(Beginning of DOCUMENT SEGMENT)

[ 
https://issues.apache.org/jira/browse/KAFKA-16087?page=com.atlassian.jira.plugin.system.issuetabpanels:all-tabpanel
 ]

Greg Harris updated KAFKA-16087:
--------------------------------
    Description: 
The ErrantRecordReporter introduced in KIP-610 allows sink connectors to push 
records to the connector DLQ topic. The implementation of this reporter 
interacts with the ProcessingContext within the per-task 
RetryWithToleranceOperator. The ProcessingContext stores mutable state about 
the current operation, such as what error has occurred or what record is being 
operated on.

The ProcessingContext and RetryWithToleranceOperator is also used by the 
converter and transformation pipeline of the connector for similar reasons. 
When the ErrantRecordReporter#report function is called from SinkTask#put, 
there is no contention over the mutable state, as the thread used for 
SinkTask#put is also responsible for converting and transforming the record. 
However, if ErrantRecordReporter#report is called by an extra thread within the 
SinkTask, there is thread contention on the single mutable ProcessingContext.

This was noticed in https://issues.apache.org/jira/browse/KAFKA-10602 and the 
synchronized keyword was added to all methods of RetryWithToleranceOperator 
which interact with the ProcessingContext. However, this solution still allows 
the RWTO methods to interleave, and produce unintended data races. Consider the 
following interleaving:

1. Thread 1 converts and transforms record A successfully.
2. Thread 1 calls SinkTask#put(A) and delivers the message to the task.
3. Thread 1 queues some other thread 2 with some delay to call 
ErrantRecordReporter#report(A).
4. Thread 1 returns from SinkTask#put and polls record B from the consumer.
5. Thread 1 calls RWTO#execute for a converter or transformation operation. For 
example, [converting 
headers|https://github.com/apache/kafka/blob/c0b649345580e4dfb2ebb88d3aaace71afe70d75/connect/runtime/src/main/java/org/apache/kafka/connect/runtime/WorkerSinkTask.java#L539]
6. The operation succeeds, and the ProcessingContext is left with error == 
null, or equivalently failed() == false.

(End of DOCUMENT SEGMENT)

**YOUR TASK:** According to the issue update on KAFKA-16087, which keyword was added to all methods of RetryWithToleranceOperator that interact with the ProcessingContext?

(Beginning of EXCERPTED DATA)

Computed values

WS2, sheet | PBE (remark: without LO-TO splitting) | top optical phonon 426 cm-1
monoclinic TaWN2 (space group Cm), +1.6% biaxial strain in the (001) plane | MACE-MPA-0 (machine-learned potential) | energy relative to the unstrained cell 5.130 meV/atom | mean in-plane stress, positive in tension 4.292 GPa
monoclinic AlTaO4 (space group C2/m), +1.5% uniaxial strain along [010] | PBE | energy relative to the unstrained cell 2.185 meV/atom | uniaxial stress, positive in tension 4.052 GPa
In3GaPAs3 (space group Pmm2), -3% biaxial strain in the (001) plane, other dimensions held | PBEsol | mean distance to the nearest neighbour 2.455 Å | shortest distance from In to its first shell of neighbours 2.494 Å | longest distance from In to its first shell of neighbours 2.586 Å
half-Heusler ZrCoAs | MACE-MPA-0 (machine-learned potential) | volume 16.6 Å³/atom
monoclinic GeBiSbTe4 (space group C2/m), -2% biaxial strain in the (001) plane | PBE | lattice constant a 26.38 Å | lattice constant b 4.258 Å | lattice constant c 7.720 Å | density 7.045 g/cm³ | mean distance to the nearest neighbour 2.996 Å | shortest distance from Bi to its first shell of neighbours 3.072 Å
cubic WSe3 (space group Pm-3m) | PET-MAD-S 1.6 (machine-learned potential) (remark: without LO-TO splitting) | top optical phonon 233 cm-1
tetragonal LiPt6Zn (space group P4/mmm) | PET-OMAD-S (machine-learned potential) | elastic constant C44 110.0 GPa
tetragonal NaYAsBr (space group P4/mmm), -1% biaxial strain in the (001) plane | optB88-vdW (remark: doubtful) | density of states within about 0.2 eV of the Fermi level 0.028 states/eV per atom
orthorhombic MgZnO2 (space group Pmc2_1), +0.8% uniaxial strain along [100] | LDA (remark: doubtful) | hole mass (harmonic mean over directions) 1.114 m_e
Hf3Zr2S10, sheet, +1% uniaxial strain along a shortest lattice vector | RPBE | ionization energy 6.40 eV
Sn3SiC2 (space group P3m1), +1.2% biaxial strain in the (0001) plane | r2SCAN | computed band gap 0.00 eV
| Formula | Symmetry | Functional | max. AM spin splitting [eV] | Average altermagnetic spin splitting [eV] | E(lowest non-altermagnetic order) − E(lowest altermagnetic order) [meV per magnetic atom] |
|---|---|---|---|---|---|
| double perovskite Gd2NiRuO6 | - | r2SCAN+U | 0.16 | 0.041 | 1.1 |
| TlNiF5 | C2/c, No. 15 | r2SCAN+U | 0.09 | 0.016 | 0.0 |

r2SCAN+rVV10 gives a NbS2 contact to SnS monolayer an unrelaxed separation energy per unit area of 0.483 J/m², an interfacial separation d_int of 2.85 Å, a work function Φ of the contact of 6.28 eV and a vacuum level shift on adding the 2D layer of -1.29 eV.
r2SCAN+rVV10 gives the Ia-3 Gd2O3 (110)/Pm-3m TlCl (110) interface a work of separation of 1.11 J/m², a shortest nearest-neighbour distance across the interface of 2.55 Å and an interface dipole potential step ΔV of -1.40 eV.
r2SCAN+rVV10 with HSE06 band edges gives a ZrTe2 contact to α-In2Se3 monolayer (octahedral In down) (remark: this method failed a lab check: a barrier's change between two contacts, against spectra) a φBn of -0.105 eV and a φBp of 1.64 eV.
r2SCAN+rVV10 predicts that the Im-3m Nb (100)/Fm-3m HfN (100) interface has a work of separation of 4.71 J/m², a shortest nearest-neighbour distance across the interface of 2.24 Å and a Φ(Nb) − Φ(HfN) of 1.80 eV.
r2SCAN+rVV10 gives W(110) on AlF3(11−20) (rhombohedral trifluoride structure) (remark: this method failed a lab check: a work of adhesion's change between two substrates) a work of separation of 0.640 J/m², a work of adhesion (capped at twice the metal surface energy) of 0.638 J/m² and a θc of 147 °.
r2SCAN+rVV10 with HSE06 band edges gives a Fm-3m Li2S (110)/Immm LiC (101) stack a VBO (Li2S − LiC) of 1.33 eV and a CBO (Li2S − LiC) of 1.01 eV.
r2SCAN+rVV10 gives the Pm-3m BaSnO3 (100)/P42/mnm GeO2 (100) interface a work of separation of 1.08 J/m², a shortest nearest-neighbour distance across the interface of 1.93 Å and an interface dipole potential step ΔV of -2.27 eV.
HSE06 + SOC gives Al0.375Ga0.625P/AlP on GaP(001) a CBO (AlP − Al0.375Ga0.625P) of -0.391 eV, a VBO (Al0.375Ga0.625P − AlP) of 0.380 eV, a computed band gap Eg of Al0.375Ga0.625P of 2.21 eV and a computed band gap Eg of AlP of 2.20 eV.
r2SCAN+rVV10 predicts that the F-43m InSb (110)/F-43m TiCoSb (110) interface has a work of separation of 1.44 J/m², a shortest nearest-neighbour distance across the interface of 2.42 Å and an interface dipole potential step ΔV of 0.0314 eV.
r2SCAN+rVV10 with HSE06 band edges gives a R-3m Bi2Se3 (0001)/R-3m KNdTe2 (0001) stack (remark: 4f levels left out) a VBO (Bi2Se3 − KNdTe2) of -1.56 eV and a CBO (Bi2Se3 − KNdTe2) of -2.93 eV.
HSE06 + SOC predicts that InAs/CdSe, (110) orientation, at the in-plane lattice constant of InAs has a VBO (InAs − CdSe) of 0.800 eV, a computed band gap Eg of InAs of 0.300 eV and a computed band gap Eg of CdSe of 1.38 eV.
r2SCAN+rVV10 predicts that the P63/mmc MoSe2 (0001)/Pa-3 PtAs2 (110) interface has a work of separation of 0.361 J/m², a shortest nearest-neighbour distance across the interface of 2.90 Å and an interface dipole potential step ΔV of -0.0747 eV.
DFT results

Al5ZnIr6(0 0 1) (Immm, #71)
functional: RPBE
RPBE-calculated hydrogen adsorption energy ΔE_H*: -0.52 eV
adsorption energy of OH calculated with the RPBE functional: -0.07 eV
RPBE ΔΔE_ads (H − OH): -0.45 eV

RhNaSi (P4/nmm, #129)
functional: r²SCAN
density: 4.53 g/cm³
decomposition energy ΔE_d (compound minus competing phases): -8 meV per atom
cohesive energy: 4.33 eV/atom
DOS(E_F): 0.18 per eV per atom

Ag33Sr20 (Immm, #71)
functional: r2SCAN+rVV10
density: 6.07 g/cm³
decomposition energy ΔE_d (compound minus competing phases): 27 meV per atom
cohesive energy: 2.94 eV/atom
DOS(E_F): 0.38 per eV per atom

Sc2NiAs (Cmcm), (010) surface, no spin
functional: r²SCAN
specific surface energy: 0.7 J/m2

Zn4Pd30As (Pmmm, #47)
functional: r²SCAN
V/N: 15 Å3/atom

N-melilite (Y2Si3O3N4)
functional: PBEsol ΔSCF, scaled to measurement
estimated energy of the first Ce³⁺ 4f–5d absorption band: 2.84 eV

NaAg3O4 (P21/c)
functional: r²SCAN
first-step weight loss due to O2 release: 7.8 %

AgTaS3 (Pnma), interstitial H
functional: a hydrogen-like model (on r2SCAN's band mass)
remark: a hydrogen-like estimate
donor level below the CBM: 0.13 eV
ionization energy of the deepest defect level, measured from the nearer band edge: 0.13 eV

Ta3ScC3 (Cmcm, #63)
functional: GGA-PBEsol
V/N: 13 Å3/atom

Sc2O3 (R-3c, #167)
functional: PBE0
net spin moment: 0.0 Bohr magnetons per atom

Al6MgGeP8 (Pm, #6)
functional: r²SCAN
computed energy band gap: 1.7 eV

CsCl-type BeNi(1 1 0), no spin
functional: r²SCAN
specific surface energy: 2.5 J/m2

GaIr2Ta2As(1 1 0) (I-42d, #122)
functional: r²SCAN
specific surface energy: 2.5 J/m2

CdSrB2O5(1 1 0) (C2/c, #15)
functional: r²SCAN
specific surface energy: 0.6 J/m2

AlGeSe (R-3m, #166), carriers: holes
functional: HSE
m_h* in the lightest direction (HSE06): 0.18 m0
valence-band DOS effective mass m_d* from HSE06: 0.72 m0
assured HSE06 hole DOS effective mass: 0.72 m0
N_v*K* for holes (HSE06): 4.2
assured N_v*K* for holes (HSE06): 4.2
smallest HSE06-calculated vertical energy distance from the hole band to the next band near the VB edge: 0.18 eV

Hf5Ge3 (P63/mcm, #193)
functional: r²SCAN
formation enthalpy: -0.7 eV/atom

(End of EXCERPTED DATA)
(Beginning of EXCERPTED DATA)

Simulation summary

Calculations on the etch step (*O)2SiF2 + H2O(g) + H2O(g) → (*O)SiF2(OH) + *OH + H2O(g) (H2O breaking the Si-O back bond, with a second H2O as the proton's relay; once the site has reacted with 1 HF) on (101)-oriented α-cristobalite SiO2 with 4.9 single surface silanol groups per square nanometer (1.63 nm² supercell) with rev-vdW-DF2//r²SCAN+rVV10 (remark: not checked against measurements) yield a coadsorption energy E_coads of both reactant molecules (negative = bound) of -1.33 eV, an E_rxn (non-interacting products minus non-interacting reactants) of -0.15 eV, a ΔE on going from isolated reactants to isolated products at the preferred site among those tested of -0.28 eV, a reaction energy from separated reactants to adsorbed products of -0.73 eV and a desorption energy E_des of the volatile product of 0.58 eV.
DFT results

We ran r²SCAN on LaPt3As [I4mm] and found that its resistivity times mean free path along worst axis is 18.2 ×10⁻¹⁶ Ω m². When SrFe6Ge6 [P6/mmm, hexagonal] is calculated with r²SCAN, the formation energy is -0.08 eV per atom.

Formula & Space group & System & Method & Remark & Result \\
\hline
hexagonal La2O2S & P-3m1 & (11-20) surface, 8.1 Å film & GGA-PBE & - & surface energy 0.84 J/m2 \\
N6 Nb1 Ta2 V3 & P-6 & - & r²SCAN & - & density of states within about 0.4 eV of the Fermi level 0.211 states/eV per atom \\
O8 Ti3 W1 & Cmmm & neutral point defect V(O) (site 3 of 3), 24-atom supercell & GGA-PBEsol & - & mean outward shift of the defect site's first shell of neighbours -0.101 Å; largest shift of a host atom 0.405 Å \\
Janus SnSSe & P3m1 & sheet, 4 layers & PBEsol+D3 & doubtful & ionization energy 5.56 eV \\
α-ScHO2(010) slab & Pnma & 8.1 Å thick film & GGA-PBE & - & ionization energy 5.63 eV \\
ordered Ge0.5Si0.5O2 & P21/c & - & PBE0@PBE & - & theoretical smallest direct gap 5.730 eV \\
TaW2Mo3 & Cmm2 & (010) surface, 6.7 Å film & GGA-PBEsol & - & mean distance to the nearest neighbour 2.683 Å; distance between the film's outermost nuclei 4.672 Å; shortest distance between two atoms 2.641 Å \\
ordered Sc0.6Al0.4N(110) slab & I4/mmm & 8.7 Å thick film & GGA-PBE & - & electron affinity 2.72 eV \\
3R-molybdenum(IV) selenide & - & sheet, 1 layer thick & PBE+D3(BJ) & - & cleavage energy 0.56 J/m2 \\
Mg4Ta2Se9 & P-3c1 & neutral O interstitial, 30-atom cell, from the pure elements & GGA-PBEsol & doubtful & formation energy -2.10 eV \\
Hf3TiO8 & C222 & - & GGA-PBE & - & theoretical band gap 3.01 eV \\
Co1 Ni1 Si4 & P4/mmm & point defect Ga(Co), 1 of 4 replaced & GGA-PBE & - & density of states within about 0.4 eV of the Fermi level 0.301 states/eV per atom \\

(End of EXCERPTED DATA)

**EXERCISE OUTPUT:** The synchronized keyword.